Dynamical Response of Single Bi-layer Spin Model : A Theoretical Analysis

TL;DR

This paper investigates the spin dynamics of a bi-layer ferromagnetic model relevant to manganites, revealing complex dynamical behavior, the breakdown of semi-classical approximation, and the existence of propagating modes above the magnetic transition temperature.

Contribution

It provides a theoretical analysis of spin excitations in a minimal bi-layer model, highlighting the limitations of semi-classical methods and the presence of propagating modes in the disordered phase.

Findings

Complex features in dynamical structure functions

Breakdown of semi-classical approximation due to fluctuations

Propagating modes exist above the transition temperature

Abstract

The spin dynamics of a single bi-layer ferromagnetic model, as proposed for a manganite system $La_{1.2}Sr_{1.8}Mn_{2}O_{7}$ as an approximate minimal model, is studied both below and above the bulk magnetic transition temperature using the semi-classical Monte Carlo-molecular dynamics technique.
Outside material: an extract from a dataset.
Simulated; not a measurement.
{"formula": "KAgPuCl6", "space_group": "P-31c", "property": "magnetic ground state among collinear orders", "method": {"name": "r²SCAN+U (U = 1 eV on Pu)", "program": "dft", "known_error": "Our tests don't give its error for the magnetic order of a compound of Np or Pu, and it can choose the wrong order, or give one to a crystal that really has none."}, "notes": ["The moments are spins alone, and a site's is that within a sphere whose radius is about 0.4 of its atom's shortest bond.", "The values with spin–orbit coupling rest on a further run, with no atom moved and the spins started along c. All the others leave it out. A small change in an actinide's spin doesn't show that the coupling matters little.", "The moments on plutonium are the spins alone, without the orbital moment, which opposes the spin and is usually as large or larger. The real moments on plutonium, and their order, may be quite different, or they may vanish."], "caution": "Some of these results are doubtful; see the notes after them.", "structure": {"cell": {"a": 6.904, "c": 13.748}, "sites": [["K", "2b", 0, 0, 0], ["Ag", "2c", "1/3", "2/3", 0.25], ["Pu", "2d", "2/3", "1/3", 0.25], ["Cl", "12i", 0.0153, 0.3661, 0.6401]], "relaxed_in": "r²SCAN+U (U = 1 eV on Pu)", "starting_structure": "a calculated one from the Alexandria database"}, "values": {"magnetic_order": "ferromagnetic", "kind_of_order_is_decided_in_this_method": false, "net_moment_μB_per_formula_unit": 4.0, "magnetisation_T": 0.16, "site_moments_μB": {"Pu": 3.89}, "with_spin_orbit": {"sizes_of_spin_moments_μB": {"Pu": 3.7}, "net_spin_moment_μB_per_formula_unit": 3.86}, "without_it_on_the_same_k_points": {"sizes_of_spin_moments_μB": {"Pu": 3.89}, "net_spin_moment_μB_per_formula_unit": 4.0}, "list_of_orders": [{"order": "parallel spins", "energy_meV_per_magnetic_atom": 0}, {"order": "spins opposed in none of the Pu–Pu pairs at 6.86 Å and half at 7.93 Å", "energy_meV_per_magnetic_atom": 0.0}, {"order": "spins opposed in none of the Pu–Pu pairs at 6.86 Å and all at 7.93 Å", "energy_meV_per_magnetic_atom": 0.0}, {"order": "spins opposed in all of the Pu–Pu pairs at 6.86 Å and all at 7.93 Å", "energy_meV_per_magnetic_atom": 0.3}]}, "ground_state": {"method": "r²SCAN+U", "program": "dft", "energy_above_hull_meV_per_atom": 9}, "notes_on_the_results": {"notes": ["By their coarse meshes of k-points, the list's energies can be several meV off.", "The lowest orders that were compared lie within 1 meV per magnetic atom of each other, so in this method the crystal would order only below about 10 K, if at all, unless other pairs of spins couple more strongly.", "The magnetic order is undecided, since the lowest states are too close to rank with confidence. One of them has opposed spins and no net moment, and the values are for another.", "This is the lowest state found from nine collinear starts. The list's distances and energies, per Pu, are from rougher runs with fewer k-points, on the structure relaxed from parallel spins. The list leaves out further states, from +0.3 up.", "An order of the f orbitals strains the crystal by up to 1.3% and shifts atoms by up to 0.05 Å, which is averaged out in the structure that is given.", "The electrons with a U may settle in several states, and this is the lowest that a search found in this cell. The orbitals with a U have less symmetry than the starting structure, and the atoms were free to follow. An order of f orbitals can distort a crystal far more here than it really does. A run that starts from free atoms' orbitals, with high parallel spins, ends instead in another insulating state. That lies 26 meV per atom above the lowest state that a search of the orbitals finds, with both on a starting guess that a learned potential had relaxed and DFT hadn't."]}}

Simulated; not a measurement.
{"formula": "Rb4BiPa3O12", "space_group": "Im-3m", "property": "electric field gradients and quadrupole couplings", "method": {"name": "r²SCAN", "program": "dft", "known_error": "In our tests on 74 crystals, 83 quadrupole couplings of various elements lay typically 10% from the measured ones, and within 25% four times in five, though small ones can be far off."}, "notes": ["The gradients are for atoms at rest. Vzz is the tensor's principal value of largest size. A coupling is the size of eQVzz/h, for the isotope's tabulated quadrupole moment Q (Stone, IAEA, INDC(NDS)-0833, 2021). A site's number counts its element's sites in the structure's order. The gradients are calculated with harder PAW data than usual, which can change the gradients at elements other than Pa by about a tenth.", "Spin–orbit coupling is left out, which can move the gradients at and beside Bi and Pa. In our tests it moved some heavy elements' by next to nothing, and Bi's in Bi₂Se₃ by over half.", "The remaining notes are on the crystal's structure and ground state.", "Few compounds of Pa have been made, so a missing competing phase is likelier than usual.", "Where empty 5f levels set the gap, that in r²SCAN can be far narrower than a hybrid functional's, and we haven't tested it against measurement.", "With spin–orbit coupling a gap in r²SCAN is usually too narrow, so it needn't be nearer the real one than the gap without."], "structure": {"cell": {"a": 8.681}, "sites": [["Rb", "8c", 0.25, 0.25, 0.25], ["Bi", "2a", 0, 0, 0], ["Pa", "6b", 0, 0.5, 0.5], ["O", "12d", 0.25, 0, 0.5], ["O", "12e", 0.2471, 0, 0]], "relaxed_in": "r²SCAN", "starting_structure": "a calculated one from the Alexandria database"}, "values": {"sites": {"Rb": {"Vzz_1e21_V_per_m2": -1.36, "asymmetry": 0.0, "isotope": "87Rb", "quadrupole_coupling_size_MHz": 4.39, "highest_NQR_line_MHz": 2.19}, "Bi": {"Vzz_1e21_V_per_m2": 0.0}, "Pa": {"Vzz_1e21_V_per_m2": 20.9, "asymmetry": 0.0, "Vzz_axis": "along ⟨100⟩ (towards a neighbouring O)"}, "O1": {"Vzz_1e21_V_per_m2": 0.52, "asymmetry": 0.0, "isotope": "17O", "quadrupole_coupling_size_MHz": 0.324, "highest_NQR_line_MHz": 0.097}, "O2": {"Vzz_1e21_V_per_m2": 10.1, "asymmetry": 0.0, "isotope": "17O", "quadrupole_coupling_size_MHz": 6.27, "highest_NQR_line_MHz": 1.88}}}, "ground_state": {"method": "r²SCAN", "program": "dft", "energy_above_hull_meV_per_atom": 5, "magnetic_order": "none"}, "notes_on_the_results": {"notes": ["Among the atoms of Pa, Vzz lies along 3 different directions."]}, "run_times": {"this_property": ["r²SCAN single point with electric field gradients (20 atoms, 5×5×5 k-mesh, 800 eV cutoff): 38 s on 4 vCPUs (AMD EPYC)."]}}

The quantities studied are:- (i) the static spin configurations, (ii) the spin auto-correlation function (SAF) $C(t)$ and (iii) the dynamical structure function (DSF) $S(\bf q, \omega)$. The major aim is to probe the nature of collective modes and in particular to ascertain whether the propagating modes can exist above the ordering temperature. We find that the typical spin configurations contain a high degree of mis-aligned spins, particularly in the high temperature phase. Nevertheless, in the low temperature phase a long range ferromagnetic ordering can be seen. The shape of the curves corresponding to $S(\bf q, \omega)$ vs. $\omega$ in the constant $\bf q$-scan are found in general to be quite complex viz. containing peaks, cusps and broad plateau. Moreover, in a large regime of $(\bf q, \omega)$ space, $S(\bf q ,\omega)$ is found to be negative, signalling a total breakdown of the semi-classical approximation in the presence of the enormous thermodynamic and quantum fluctuations. Considering the physically allowed regime only, we can theoretically extract an effective $\omega$ vs. $q$ dispersion curve for the collective excitations, which exhibits a slope opposite to that expected for a full three-dimensional system and disagrees with the results of inelastic neutron scattering experiments in the nature of the dispersion curve along the $<100>$ direction in the ordered phase. The theoretical results also exhibit the existence of propagating modes even in the high temperature (disordered) phase from our calculations based on a minimal single bi-layer ferromagnetic model.